#### Work request
Go through the records below and copy out every line that contains the word "nanosheet".

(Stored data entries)
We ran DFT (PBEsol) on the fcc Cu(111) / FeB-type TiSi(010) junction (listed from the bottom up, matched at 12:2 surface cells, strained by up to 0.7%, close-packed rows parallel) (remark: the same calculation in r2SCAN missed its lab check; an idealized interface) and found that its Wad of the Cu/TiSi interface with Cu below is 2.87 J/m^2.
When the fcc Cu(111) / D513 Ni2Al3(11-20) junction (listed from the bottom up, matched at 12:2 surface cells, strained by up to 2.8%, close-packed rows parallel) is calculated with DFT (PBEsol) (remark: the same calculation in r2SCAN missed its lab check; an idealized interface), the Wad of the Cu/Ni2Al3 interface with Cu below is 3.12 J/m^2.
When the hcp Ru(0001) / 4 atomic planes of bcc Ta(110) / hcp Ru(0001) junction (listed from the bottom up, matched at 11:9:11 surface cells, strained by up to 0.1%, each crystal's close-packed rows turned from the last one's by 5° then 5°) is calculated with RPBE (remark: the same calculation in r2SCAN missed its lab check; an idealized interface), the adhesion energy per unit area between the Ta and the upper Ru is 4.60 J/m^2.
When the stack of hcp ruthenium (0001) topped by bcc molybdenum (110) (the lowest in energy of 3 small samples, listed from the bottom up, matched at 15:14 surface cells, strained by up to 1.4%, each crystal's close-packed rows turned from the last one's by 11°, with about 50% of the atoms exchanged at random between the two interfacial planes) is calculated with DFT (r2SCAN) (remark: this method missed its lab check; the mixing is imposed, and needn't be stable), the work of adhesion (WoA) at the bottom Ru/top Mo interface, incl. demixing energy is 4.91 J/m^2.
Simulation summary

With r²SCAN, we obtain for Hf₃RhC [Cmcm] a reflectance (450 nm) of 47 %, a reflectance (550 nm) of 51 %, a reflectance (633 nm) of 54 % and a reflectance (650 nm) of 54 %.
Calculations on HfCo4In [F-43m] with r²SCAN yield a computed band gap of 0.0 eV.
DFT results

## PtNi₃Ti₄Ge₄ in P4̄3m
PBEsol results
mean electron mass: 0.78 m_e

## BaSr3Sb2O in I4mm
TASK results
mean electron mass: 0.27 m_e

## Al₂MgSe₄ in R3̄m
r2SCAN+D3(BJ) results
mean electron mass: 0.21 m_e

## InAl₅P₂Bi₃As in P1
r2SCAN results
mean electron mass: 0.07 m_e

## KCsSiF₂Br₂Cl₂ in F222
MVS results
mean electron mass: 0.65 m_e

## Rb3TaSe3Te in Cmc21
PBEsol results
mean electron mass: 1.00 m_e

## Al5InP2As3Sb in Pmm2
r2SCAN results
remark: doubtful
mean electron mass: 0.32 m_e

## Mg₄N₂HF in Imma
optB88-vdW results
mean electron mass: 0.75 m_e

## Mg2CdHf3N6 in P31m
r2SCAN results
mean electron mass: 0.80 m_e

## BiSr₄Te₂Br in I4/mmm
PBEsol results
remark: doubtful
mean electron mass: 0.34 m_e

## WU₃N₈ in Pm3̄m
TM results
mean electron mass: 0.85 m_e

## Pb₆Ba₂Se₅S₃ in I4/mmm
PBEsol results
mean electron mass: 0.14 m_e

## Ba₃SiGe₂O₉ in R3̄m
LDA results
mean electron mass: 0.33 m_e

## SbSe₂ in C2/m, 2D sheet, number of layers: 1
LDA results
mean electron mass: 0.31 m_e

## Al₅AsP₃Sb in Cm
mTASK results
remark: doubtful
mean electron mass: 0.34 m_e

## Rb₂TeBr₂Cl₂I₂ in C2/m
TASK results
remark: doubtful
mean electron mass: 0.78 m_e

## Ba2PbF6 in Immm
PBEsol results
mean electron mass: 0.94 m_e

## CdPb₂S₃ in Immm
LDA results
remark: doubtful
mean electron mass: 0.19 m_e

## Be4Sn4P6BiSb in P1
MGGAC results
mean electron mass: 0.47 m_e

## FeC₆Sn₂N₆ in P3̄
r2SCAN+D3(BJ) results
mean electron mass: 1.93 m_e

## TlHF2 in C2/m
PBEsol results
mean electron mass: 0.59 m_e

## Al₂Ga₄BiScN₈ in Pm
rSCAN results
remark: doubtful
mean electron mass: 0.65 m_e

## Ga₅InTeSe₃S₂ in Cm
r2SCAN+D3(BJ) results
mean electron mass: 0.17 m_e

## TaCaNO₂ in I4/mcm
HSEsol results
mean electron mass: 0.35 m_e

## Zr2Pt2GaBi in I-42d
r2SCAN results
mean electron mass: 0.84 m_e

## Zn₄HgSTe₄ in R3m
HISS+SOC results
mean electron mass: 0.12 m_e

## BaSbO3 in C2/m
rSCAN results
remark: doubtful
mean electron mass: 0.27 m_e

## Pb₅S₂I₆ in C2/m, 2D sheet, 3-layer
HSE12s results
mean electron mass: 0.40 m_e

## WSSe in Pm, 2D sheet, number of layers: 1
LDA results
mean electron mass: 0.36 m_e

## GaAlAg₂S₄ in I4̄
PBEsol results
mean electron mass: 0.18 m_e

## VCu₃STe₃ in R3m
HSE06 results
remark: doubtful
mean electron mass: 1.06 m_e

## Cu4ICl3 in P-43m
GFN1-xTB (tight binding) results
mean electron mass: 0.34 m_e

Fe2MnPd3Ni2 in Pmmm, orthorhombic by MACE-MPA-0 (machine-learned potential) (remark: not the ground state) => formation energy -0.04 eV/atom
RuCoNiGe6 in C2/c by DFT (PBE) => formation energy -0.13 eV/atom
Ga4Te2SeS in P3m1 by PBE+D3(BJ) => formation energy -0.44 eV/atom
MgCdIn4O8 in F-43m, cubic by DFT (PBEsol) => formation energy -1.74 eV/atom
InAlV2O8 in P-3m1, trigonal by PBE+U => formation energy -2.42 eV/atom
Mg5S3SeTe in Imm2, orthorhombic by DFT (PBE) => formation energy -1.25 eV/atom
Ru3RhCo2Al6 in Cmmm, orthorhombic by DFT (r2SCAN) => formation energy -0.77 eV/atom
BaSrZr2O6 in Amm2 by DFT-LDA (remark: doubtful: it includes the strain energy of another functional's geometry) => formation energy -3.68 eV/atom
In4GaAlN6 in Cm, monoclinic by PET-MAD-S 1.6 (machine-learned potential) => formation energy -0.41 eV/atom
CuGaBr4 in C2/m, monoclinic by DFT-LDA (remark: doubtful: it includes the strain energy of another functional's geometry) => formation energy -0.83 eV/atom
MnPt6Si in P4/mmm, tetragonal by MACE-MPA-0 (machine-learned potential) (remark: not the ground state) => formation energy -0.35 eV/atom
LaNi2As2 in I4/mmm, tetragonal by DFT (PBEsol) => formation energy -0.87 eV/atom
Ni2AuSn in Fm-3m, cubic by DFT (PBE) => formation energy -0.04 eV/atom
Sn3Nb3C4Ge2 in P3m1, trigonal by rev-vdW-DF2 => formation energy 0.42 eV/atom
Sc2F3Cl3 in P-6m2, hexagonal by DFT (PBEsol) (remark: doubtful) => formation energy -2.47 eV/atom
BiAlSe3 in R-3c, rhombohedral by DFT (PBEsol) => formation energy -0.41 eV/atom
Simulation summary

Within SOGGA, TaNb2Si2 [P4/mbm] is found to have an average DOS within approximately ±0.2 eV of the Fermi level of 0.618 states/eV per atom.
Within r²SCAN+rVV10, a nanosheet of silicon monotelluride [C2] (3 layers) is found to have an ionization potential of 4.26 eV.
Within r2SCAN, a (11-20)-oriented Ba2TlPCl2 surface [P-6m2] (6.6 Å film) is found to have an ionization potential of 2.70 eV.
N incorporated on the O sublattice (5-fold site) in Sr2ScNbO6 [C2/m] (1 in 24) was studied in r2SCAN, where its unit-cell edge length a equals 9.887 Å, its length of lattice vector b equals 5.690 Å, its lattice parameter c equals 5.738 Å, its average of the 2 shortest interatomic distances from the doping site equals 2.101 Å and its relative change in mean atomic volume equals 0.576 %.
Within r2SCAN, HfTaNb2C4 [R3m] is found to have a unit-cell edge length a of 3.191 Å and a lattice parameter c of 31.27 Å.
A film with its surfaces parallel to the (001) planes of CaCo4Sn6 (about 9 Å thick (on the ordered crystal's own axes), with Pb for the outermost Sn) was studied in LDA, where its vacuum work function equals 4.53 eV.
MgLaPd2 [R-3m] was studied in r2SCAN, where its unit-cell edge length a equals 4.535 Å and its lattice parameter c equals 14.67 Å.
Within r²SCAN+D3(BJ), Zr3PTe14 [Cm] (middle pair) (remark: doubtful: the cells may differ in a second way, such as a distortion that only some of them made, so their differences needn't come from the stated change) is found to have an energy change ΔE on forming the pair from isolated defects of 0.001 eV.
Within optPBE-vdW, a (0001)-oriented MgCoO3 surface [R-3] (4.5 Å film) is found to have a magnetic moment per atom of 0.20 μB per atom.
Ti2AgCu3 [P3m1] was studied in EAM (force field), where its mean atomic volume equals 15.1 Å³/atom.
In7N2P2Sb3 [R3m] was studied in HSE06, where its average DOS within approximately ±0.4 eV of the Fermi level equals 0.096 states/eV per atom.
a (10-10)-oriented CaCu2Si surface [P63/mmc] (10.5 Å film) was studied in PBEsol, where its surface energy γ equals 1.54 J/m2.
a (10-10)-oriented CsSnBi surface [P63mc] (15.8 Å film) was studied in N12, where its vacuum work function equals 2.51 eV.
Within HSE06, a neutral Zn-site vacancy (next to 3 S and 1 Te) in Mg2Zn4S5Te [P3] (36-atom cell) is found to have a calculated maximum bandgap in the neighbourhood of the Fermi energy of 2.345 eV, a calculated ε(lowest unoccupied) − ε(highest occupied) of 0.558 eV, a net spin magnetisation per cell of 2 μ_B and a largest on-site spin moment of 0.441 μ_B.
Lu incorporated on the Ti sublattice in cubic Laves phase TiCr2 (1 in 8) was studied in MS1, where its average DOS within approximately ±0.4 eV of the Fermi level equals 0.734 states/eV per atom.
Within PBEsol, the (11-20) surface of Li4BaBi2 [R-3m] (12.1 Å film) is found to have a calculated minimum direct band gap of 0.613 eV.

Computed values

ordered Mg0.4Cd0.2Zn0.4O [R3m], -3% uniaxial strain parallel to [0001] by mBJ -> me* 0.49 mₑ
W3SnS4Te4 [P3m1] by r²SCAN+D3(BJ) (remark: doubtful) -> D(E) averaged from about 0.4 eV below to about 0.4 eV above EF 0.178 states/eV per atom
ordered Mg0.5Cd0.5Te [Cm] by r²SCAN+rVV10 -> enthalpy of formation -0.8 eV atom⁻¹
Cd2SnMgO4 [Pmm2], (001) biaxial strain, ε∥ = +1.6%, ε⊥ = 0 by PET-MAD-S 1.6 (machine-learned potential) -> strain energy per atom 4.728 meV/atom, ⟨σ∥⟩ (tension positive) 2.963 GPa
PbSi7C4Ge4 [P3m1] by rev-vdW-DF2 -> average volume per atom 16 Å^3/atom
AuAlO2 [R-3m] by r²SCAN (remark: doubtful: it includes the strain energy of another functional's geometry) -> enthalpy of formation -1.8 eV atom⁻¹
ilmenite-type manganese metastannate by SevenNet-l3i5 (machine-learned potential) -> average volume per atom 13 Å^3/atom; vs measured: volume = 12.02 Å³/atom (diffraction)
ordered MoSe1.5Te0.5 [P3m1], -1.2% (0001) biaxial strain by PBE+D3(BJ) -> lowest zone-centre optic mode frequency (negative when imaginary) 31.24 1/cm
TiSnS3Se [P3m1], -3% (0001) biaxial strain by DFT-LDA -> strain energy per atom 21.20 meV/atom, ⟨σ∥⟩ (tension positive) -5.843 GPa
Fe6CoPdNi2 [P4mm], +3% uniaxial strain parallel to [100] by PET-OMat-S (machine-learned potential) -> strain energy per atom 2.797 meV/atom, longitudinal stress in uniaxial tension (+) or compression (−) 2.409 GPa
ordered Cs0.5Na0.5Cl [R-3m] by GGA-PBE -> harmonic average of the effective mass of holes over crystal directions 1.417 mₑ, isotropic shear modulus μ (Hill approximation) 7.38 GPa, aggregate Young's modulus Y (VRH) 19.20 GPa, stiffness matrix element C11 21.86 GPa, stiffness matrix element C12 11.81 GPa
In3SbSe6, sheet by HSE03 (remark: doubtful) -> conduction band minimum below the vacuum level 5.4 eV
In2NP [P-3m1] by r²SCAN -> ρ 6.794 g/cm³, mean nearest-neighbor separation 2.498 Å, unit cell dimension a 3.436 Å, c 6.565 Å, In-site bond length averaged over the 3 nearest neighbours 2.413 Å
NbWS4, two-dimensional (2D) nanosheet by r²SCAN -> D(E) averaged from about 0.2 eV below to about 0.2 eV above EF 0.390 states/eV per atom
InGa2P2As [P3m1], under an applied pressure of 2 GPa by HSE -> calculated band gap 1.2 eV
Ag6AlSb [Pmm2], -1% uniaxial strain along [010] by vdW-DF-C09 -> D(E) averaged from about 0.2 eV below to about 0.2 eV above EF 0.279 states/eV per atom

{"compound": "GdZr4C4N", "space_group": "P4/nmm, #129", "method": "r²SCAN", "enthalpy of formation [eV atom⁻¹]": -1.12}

#### Output of the task
Within r²SCAN+rVV10, a nanosheet of silicon monotelluride [C2] (3 layers) is found to have an ionization potential of 4.26 eV.
NbWS4, two-dimensional (2D) nanosheet by r²SCAN -> D(E) averaged from about 0.2 eV below to about 0.2 eV above EF 0.390 states/eV per atom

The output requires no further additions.